At the ABA Tax Section May Meeting in Washington, DC, on May 8, 2015, officials with the Internal Revenue Service (“IRS”) confirmed that the “cycle” determination letter program for individually-designed plans (“IDPs”) will end in 2017 after the close of Cycle A. On and after February 1, 2017, determination letters will be available for issuance for an IDP only in the case of an initial determination letter for a new plan or a termination of a plan. IRS will continue to issue favorable opinion letters for pre-approved prototype and volume submitter plans (“preapproved plans”).

The primary reason given for the change in the program is the lack of resources. IRS officials noted that its staffing is down to approximately 100 agents who review determination letter applications. As a result, the average time that an agent is able to spend reviewing a determination letter application is only 3 hours, which is not sufficient time to do a thorough review of a plan’s qualified status.

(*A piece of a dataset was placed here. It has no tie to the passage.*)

"bare_ionisation_energy_eV": 8.65, "bare_electron_affinity_eV": 3.91}, "film": {"formula": "Ti3Ge", "space_group": "I-4", "lattice_lengths_A": [10.184, 10.184, 5.129], "face": "(110)", "cells_in_the_ending": 1, "outer_planes_before_relaxing": "Ti₂, TiGe at 0.5 Å, Ge at 1.1 Å, Ti at 1.5 Å", "on_the_relaxed_bare_face": "each element's outermost atom lies at a depth of 0.0 Å for Ti and 0.1 Å for Ge", "note": "The lattice lengths are the unstrained crystal's, and the bare levels the strained film's.", "bare_work_function_eV": 3.8}, "fit": "2 cells of Ti₃Ge(110) on 1 of Lu₂WO₆(101), with [001] along [010], in 77.5 Å² and 190 atoms; the film is strained by +3.4% and +1.6% in the plane and −1.3% along its normal", "values": {"electron_barrier_eV": 0.6, "hole_barrier_eV": 4.15, "work_of_separation_J_per_m2": 2.7, "shortest_distance_across_A": 1.91, "interface_dipole_eV": -0.7}, "standard_errors": {"work_of_separation_J_per_m2": 0.01, "electron_barrier_eV": 0.01, "hole_barrier_eV": 0.01, "interface_dipole_eV": 0.04, "shortest_distance_across_A": 0.02}, "definitions": {"electron_barrier_eV": "The substrate's conduction edge less the Fermi level.", "hole_barrier_eV": "The Fermi level less the substrate's valence edge.", "work_of_separation_J_per_m2": "The energy to part the interface into two relaxed slabs, with the film still strained.", "shortest_distance_across_A": "The shortest distance between an atom of the substrate and one of the film.", "interface_dipole_eV": "How far joining raises the film's levels against the substrate's, from where a common vacuum level puts them.", "standard_errors": "Rough allowances for tied endings, a field in a slab, charge in r²SCAN's bands or a semimetal's gap on the k-mesh. They aren't statistical, and leave out the method's own error."}, "search": ["the learned potential PET-MAD, with D3's dispersion, relaxed 64 placings of 2 pairs of endings, and has a work of separation of 2.79 J/m² for this one", "Lu₂WO₆ ends, before relaxing and in one cell of its face, in O, O₅ at 0.6 Å, LuW at 1.3 Å, Lu₃ at 1.6 Å (the cut goes through a plane of O₆, and leaves it partly filled, with O)", "Ti₃Ge ends, before relaxing and in one cell of its face, in Ti₂, TiGe at 0.5 Å, Ge at 1.1 Å, Ti at 1.5 Å"], "other_endings": ["in the same DFT with Lu₂WO₆ ending in O, O₅ at 0.7 Å, LuW at 1.4 Å, Lu₃ at 1.7 Å (the cut goes through a plane of O₆, and leaves it partly filled, with O), which ranks 0.07 J/m² behind: electron barrier 0.62 eV, hole barrier 4.12 eV, dipole −0.79 eV and work of separation 2.72 J/m², with a bare ionisation energy of 8.71 eV for Lu₂WO₆ and Ti–O nearest across (its joined cell's furthest atom, of O, moved 0.54 Å; less sure, for a rearranged bare slab)", "another pair of endings ties with the first, in this ranking or in the potential's alone, so its values could have come first"], "bonding": "shortest distance across 1.91 Å (Ti–O, the film's atom first); contacts within 1.17 times their covalent radii and 0.7 Å of both atoms' shortest: Ti–O 12.9 per nm² at 1.91–2.35 Å, Ge–W 1.3 per nm² at 2.74 Å, Ge–Lu 3.9 per nm² at 3.18–3.53 Å, Ti–Lu 1.3 per nm² at 3.74 Å", "structure": {"cell_A": [[5.209, 0.0, 0.0], [0.0, 14.885, 0.0], [0.0, 0.0, 46.08]], "symbols": "O O O O O O W Lu Lu Lu Lu W O O O O O O O O O O O O W Lu Lu Lu Lu W O O O O O O O O O O O O W Lu Lu Lu Lu W O O O O O O O O O O O O W Lu Lu Lu Lu W O O O O O O O O O O O O W Lu Lu Lu Lu W O O O O O O O O O O O O W Lu Lu Lu Lu W O O O O O O O O O O O O W Lu Lu Lu Lu W O O O O O O Ti Ti Ge Ti Ge Ti Ti Ti Ti Ti Ti Ge Ti Ge Ti Ti Ti Ti Ge Ti Ge Ti Ti Ti Ti Ti Ti Ge Ti Ge Ti Ti Ti Ti Ge Ti Ge Ti Ti Ti Ti Ti Ti Ge Ti Ge Ti Ti Ti Ti Ge Ti Ge Ti Ti Ti Ti Ti Ti Ge Ti Ge Ti Ti", "substrate_atoms": 126, "positions_from_the_learned_potential_A": [[2.99, 2.24, 6.9], [2.6, 14.4, 7.16], [0.14, 6.97, 7.11], [2.94, 9.7, 7.18], [0.24, 1.16, 7.21], [4.89, 11.63, 7.27], [3.77, 0.77, 7.76], [1.45, 8.28, 8.03], [1.01, 13.19, 8.27], [4.2, 5.75, 8.2], [1.48, 2.62, 8.33], [3.9, 10.63, 8.37], [4.51, 14.28, 8.93], [5.16, 9.41, 9.01], [3.24, 1.66, 9.31], [0.34, 4.3, 8.92], [2.62, 11.86, 9.03], [2.47, 6.71, 9.08], [2.66, 9.35, 9.76], [2.79, 4.31, 9.73], [5.15, 11.84, 9.85], [1.84, 14.3, 10.01], [5.13, 6.58, 9.94], [0.64, 1.72, 10.1], [1.4, 5.45, 10.34], [3.68, 13.16, 10.64], [4.19, 2.97, 10.92], [1.23, 10.49, 10.86], [3.61, 7.87, 10.94], [1.29, 0.52, 11.37], [0.75, 4.26, 11.56], [1.94, 6.59, 11.66], [5.06, 14.34, 11.85], [5.04, 9.16, 11.9], [2.68, 1.75, 11.97], [2.82, 11.59, 11.97], [2.41, 14.23, 12.48], [2.5, 9.19, 12.56], [0.19, 1.78, 12.59], [3.39, 4.29, 12.67], [0.17, 11.48, 12.67], [4.48, 6.65, 12.77], [3.93, 10.38, 13.14], [1.64, 3.17, 13.42], [0.96, 7.9, 13.59], [3.97, 0.46, 13.59], [1.64, 12.64, 13.75], [3.93, 5.43, 14.04], [4.48, 9.16, 14.4], [0.17, 4.33, 14.5], [3.39, 11.51, 14.5], [0.19, 14.02, 14.59], [2.5, 6.62, 14.61], [2.41, 1.57, 14.69], [2.8, 4.21, 15.17], [2.7, 14.05, 15.25], [5.02, 6.64, 15.27], [1.82, 9.15, 15.35], [5.04, 1.45, 15.36], [0.73, 11.51, 15.46], [1.28, 0.35, 15.82], [3.57, 8.03, 16.11], [4.25, 12.76, 16.27], [1.24, 5.32, 16.27], [3.57, 2.61, 16.44], [1.28, 10.29, 16.72], [0.73, 14.02, 17.09], [5.04, 9.19, 17.19], [1.82, 1.49, 17.19], [5.02, 4.0, 17.27], [2.7, 11.48, 17.3], [2.8, 6.43, 17.38], [2.41, 9.07, 17.85], [2.5, 4.02, 17.93], [0.19, 11.5, 17.96], [3.39, 14.01, 18.04], [0.17, 6.31, 18.04], [4.48, 1.48, 18.14], [3.93, 5.21, 18.51], [1.64, 12.89, 18.79], [0.96, 2.74, 18.96], [3.97, 10.18, 18.96], [1.64, 7.47, 19.13], [3.93, 0.26, 19.41], [4.48, 3.99, 19.78], [0.17, 14.05, 19.88], [3.39, 6.35, 19.88], [0.19, 8.86, 19.96], [2.51, 1.43, 20.01], [2.41, 11.29, 20.11], [2.84, 13.91, 20.63], [2.71, 8.89, 20.64], [5.04, 1.49, 20.61], [1.85, 3.98, 20.83], [5.03, 11.14, 20.8], [0.7, 6.36, 20.92], [1.29, 10.07, 21.21], [3.6, 2.82, 21.5], [4.23, 7.72, 21.74], [1.24, 0.2, 21.58], [3.59, 12.29, 21.9], [1.27, 5.14, 22.12], [0.79, 8.83, 22.47], [5.01, 4.06, 22.57], [1.8, 11.23, 22.58], [5.09, 13.73, 22.68], [2.76, 6.26, 22.73], [2.72, 1.28, 22.78], [2.33, 3.88, 23.43], [2.65, 13.72, 23.54], [0.27, 6.3, 23.48], [3.46, 8.83, 23.65], [0.08, 1.34, 23.25], [4.4, 11.34, 23.9], [3.98, 0.12, 23.84], [1.75, 7.76, 24.16], [0.94, 12.44, 24.26], [3.94, 5.03, 24.24], [1.49, 2.3, 24.55], [4.02, 10.03, 25.22], [5.11, 14.27, 25.22], [0.41, 9.01, 25.1], [3.32, 1.24, 25.21], [5.02, 3.51, 25.41], [2.22, 11.02, 25.39], [3.01, 8.56, 26.28], [1.31, 2.38, 39.16], [2.68, 14.61, 39.18], [0.05, 0.16, 39.09], [2.73, 4.98, 38.79], [0.15, 4.62, 38.55], [3.76, 2.28, 37.97], [3.99, 14.02, 36.87], [1.66, 0.74, 36.78], [1.63, 3.55, 36.48], [3.98, 5.13, 36.38], [3.84, 1.96, 35.23], [0.24, 14.6, 34.82], [2.81, 14.17, 34.3], [5.2, 4.01, 34.28], [2.62, 4.62, 33.92], [1.45, 1.9, 33.8], [4.05, 2.39, 32.34], [0.01, 14.56, 32.22], [2.59, 0.28, 31.84], [0.21, 5.02, 31.83], [2.86, 4.59, 31.32], [1.24, 2.35, 30.92], [1.37, 14.05, 29.76], [4.25, 0.8, 29.67], [4.33, 3.59, 29.37], [1.41, 5.27, 29.33], [1.32, 2.03, 28.25], [2.82, 14.67, 27.72], [0.21, 14.3, 27.13], [2.72, 4.19, 27.3], [0.2, 4.6, 26.95], [4.08, 2.06, 26.81], [3.91, 9.83, 39.16], [0.07, 7.17, 39.18], [2.65, 7.6, 39.09], [0.12, 12.42, 38.79], [2.76, 12.06, 38.55], [1.16, 9.72, 37.97], [1.39, 6.58, 36.87], [4.27, 8.18, 36.78], [4.24, 11.0, 36.48], [1.38, 12.57, 36.38], [1.23, 9.4, 35.23], [2.84, 7.15, 34.82], [0.2, 6.72, 34.3], [2.6, 11.46, 34.28], [0.01, 12.06, 33.92], [4.05, 9.34, 33.8], [1.45, 9.83, 32.34], [2.62, 7.12, 32.22], [5.2, 7.72, 31.84], [2.81, 12.46, 31.83], [0.24, 12.02, 31.31], [3.83, 9.77, 30.88], [3.99, 6.63, 29.71], [1.6, 8.22, 29.71], [1.65, 10.99, 29.34], [3.96, 12.68, 29.32], [3.87, 9.48, 28.04], [0.27, 7.16, 27.63], [2.8, 6.81, 27.2], [5.18, 11.68, 27.26], [2.66, 12.08, 26.95], [1.25, 9.55, 26.76]], "relaxed_positions_A": [[2.99, 2.24, 6.9], [2.6, 14.4, 7.16], [0.14, 6.97, 7.11], [2.94, 9.7, 7.18], [0.24, 1.16, 7.21], [4.89, 11.63, 7.27], [3.77, 0.77, 7.76], [1.45, 8.28, 8.03], [1.01, 13.19, 8.27], [4.2, 5.75, 8.2], [1.48, 2.62, 8.33], [3.9, 10.63, 8.37], [4.51, 14.28, 8.93], [5.16, 9.41, 9.01], [3.24, 1.66, 9.31], [0.34, 4.3, 8.92], [2.62, 11.86, 9.03], [2.47, 6.71, 9.08], [2.66, 9.35, 9.76], [2.79, 4.31, 9.73], [5.15, 11.84, 9.85], [1.84, 14.3, 10.01], [5.13, 6.58, 9.94], [0.64, 1.72, 10.1], [1.4, 5.45, 10.34], [3.68, 13.16, 10.64], [4.19, 2.97, 10.92], [1.23, 10.49, 10.86], [3.61, 7.87, 10.94], [1.29, 0.52, 11.37], [0.75, 4.26, 11.56], [1.94, 6.59, 11.66], [5.06, 14.34, 11.85], [5.04, 9.16, 11.9], [2.68, 1.75, 11.97], [2.82, 11.59, 11.97], [2.41, 14.23, 12.48], [2.5, 9.19, 12.56], [0.19, 1.78, 12.59], [3.39, 4.29, 12.67], [0.17, 11.48, 12.67], [4.48, 6.65, 12.77], [3.93, 10.38, 13.14], [1.64, 3.17, 13.42], [0.96, 7.9, 13.59], [3.97, 0.46, 13.59], [1.64, 12.64, 13.75], [3.93, 5.43, 14.04], [4.48, 9.16, 14.4], [0.17, 4.33, 14.5], [3.39, 11.51, 14.5], [0.19, 14.02, 14.59], [2.5, 6.62, 14.61], [2.41, 1.57, 14.69], [2.8, 4.21, 15.17], [2.7, 14.05, 15.25], [5.02, 6.64, 15.27], [1.82, 9.15, 15.35], [5.04, 1.45, 15.36], [0.73, 11.51, 15.46], [1.28, 0.35, 15.82], [3.57, 8.03, 16.11], [4.25, 12.76, 16.27], [1.24, 5.32, 16.27], [3.57, 2.61, 16.44], [1.28, 10.29, 16.72], [0.73, 14.02, 17.09], [5.04, 9.19, 17.19], [1.82, 1.49, 17.19], [5.02, 4.0, 17.27], [2.7, 11.48, 17.3], [2.8, 6.43, 17.38], [2.41, 9.07, 17.85], [2.5, 4.02, 17.93], [0.19, 11.5, 17.96], [3.39, 14.01, 18.04], [0.17, 6.31, 18.04], [4.48, 1.48, 18.14], [3.93, 5.21, 18.51], [1.64, 12.89, 18.79], [0.96, 2.74, 18.96], [3.97, 10.18, 18.96], [1.64, 7.47, 19.13], [3.93, 0.26, 19.41], [4.48, 3.99, 19.78], [0.17, 14.05, 19.88], [3.39, 6.35, 19.88], [0.19, 8.86, 19.96], [2.5, 1.44, 19.98], [2.4, 11.29, 20.06], [2.82, 13.91, 20.57], [2.72, 8.89, 20.59], [5.03, 1.49, 20.61], [1.84, 3.97, 20.78], [5.0, 11.15, 20.76], [0.73, 6.38, 20.88], [1.28, 10.08, 21.17], [3.59, 2.84, 21.48], [4.23, 7.74, 21.74], [1.25, 0.18, 21.6], [3.58, 12.28, 21.9], [1.28, 5.16, 22.1], [0.81, 8.82, 22.42], [5.02, 4.06, 22.53], [1.77, 11.24, 22.53], [5.04, 13.73, 22.61], [2.78, 6.27, 22.7], [2.77, 1.28, 22.7], [2.37, 3.89, 23.35], [2.56, 13.73, 23.43], [0.3, 6.3, 23.44], [3.46, 8.82, 23.49], [0.15, 1.27, 23.29], [4.41, 11.34, 23.78], [3.96, 0.1, 23.79], [1.76, 7.82, 24.08], [0.9, 12.46, 24.23], [3.98, 5.03, 24.18], [1.51, 2.34, 24.49], [4.0, 10.07, 25.17], [4.92, 14.15, 25.18], [0.36, 8.98, 25.04], [3.3, 1.27, 25.14], [5.06, 3.53, 25.29], [2.18, 11.01, 25.27], [3.01, 8.55, 26.17], [1.28, 2.34, 39.07], [2.65, 14.57, 39.09], [0.02, 0.12, 39.0], [2.7, 4.93, 38.71], [0.12, 4.57, 38.47], [3.74, 2.23, 37.89], [3.97, 13.98, 36.79], [1.64, 0.7, 36.7], [1.6, 3.51, 36.4], [3.95, 5.08, 36.29], [3.81, 1.91, 35.15], [0.21, 14.55, 34.73], [2.78, 14.12, 34.22], [5.17, 3.97, 34.2], [2.59, 4.57, 33.83], [1.42, 1.86, 33.71], [4.03, 2.34, 32.26], [-0.01, 14.52, 32.14], [2.56, 0.23, 31.76], [0.18, 4.97, 31.75], [2.83, 4.56, 31.26], [1.22, 2.31, 30.87], [1.33, 13.98, 29.67], [4.2, 0.76, 29.57], [4.32, 3.51, 29.35], [1.4, 5.28, 29.27], [1.3, 1.97, 28.21], [2.75, 14.61, 27.61], [0.16, 14.26, 27.09], [2.73, 4.17, 27.25], [0.2, 4.5, 26.9], [4.07, 2.01, 26.79], [3.88, 9.78, 39.07], [0.05, 7.13, 39.09], [2.63, 7.56, 39.0], [0.1, 12.38, 38.71], [2.73, 12.02, 38.47], [1.13, 9.67, 37.89], [1.36, 6.53, 36.79], [4.24, 8.14, 36.7], [4.21, 10.95, 36.4], [1.35, 12.53, 36.29], [1.2, 9.35, 35.15], [2.81, 7.11, 34.73], [0.18, 6.68, 34.22], [2.57, 11.41, 34.2], [-0.01, 12.01, 33.83], [4.03, 9.3, 33.71], [1.42, 9.79, 32.26], [2.59, 7.07, 32.14], [5.17, 7.68, 31.76], [2.78, 12.41, 31.75], [0.21, 11.98, 31.24], [3.8, 9.72, 30.81], [3.96, 6.58, 29.61], [1.56, 8.19, 29.6], [1.63, 10.95, 29.27], [3.94, 12.67, 29.22], [3.84, 9.41, 27.99], [0.26, 7.1, 27.52], [2.79, 6.81, 27.13], [5.14, 11.61, 27.14], [2.62, 12.02, 26.88], [1.26, 9.51, 26.68]], "largest_force_eV_per_A": 0.023}, "notes_on_the_results": {"warnings": ["Lu₂WO₆'s bare levels, and so the dipole, are those of its partly filled plane, and may be far from a real surface's. So may the line-up, where the crystals hardly bond."]}, "run_times": ["structure search with the learned potential PET-MAD and D3 (190 atoms): 941 s on 16 vCPUs (AMD EPYC).", "r²SCAN+rVV10 potentials and edges of a bulk crystal in our DFT code (36 atoms): 31 s on 16 vCPUs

Due to budget cuts, IRS is not able to hire new agents (or replace terminated agents).

The bottom line is that, unless there is reversal of its decision, after 2016 sponsors of tax-qualified 401(k)s, ESOPs and pension plans will no longer be able to request a favorable determination letter for an on-going plan. While preapproved plans will continue to have letters, currently they are not available for all types of IDPs, such as in the case of cash balance plans and ESOPs. Also, there are many older pension plans that must maintain multiple benefit formulas and other benefits, rights and features from prior plans that were merged into the current plan in order to comply with Section 411(d)(6) of the Internal Revenue Code. Currently, we are not aware of any pre-approved plans that can handle these complex pension plans. IRS noted that when major law changes occur, the intent is that IRS will continue to issue model and sample amendments that plan sponsors may use to keep their IDPs compliant.

IRS officials indicated that a notice or announcement would be issued this summer providing more details about the change in the determination letter program. IRS will be seeking comments on what “exceptions” may be needed from the general cessation of the determination letter program, at least during the initial period following the change.

Clearly, there are a lot of unanswered questions at this time. For example:

  • What is a “new plan”? Will it include the spin-off of a qualified plan in connection with a corporate transaction?
  • Will there be Section 411(d)(6) relief so that established pension plans can change old formulas so that those plans can fit within a preapproved plan?
  • Will EPCRS be revised to provide plan sponsors an avenue to fix plan documentation issues? What happens on audit if an agent challenges the plan document? Will the plan sponsor be subject to Audit CAP?
  • How will the lack of a current determination letter affect the IDP’s annual internal audit? Will outside auditors require additional assurances from outside counsel?
  • Will the lack of a current determination letter require a formal opinion of counsel on the plan’s qualified status in order to file an SEC Form S-8 Registration Statement?
  • What will be the impact on representations and warranties in corporate transactions (such as mergers and acquisitions) and credit agreements?
  • Will plan sponsors be requested to obtain opinion letters from outside counsel on the plan’s qualified status (whether in the context of a transaction or in the normal course)?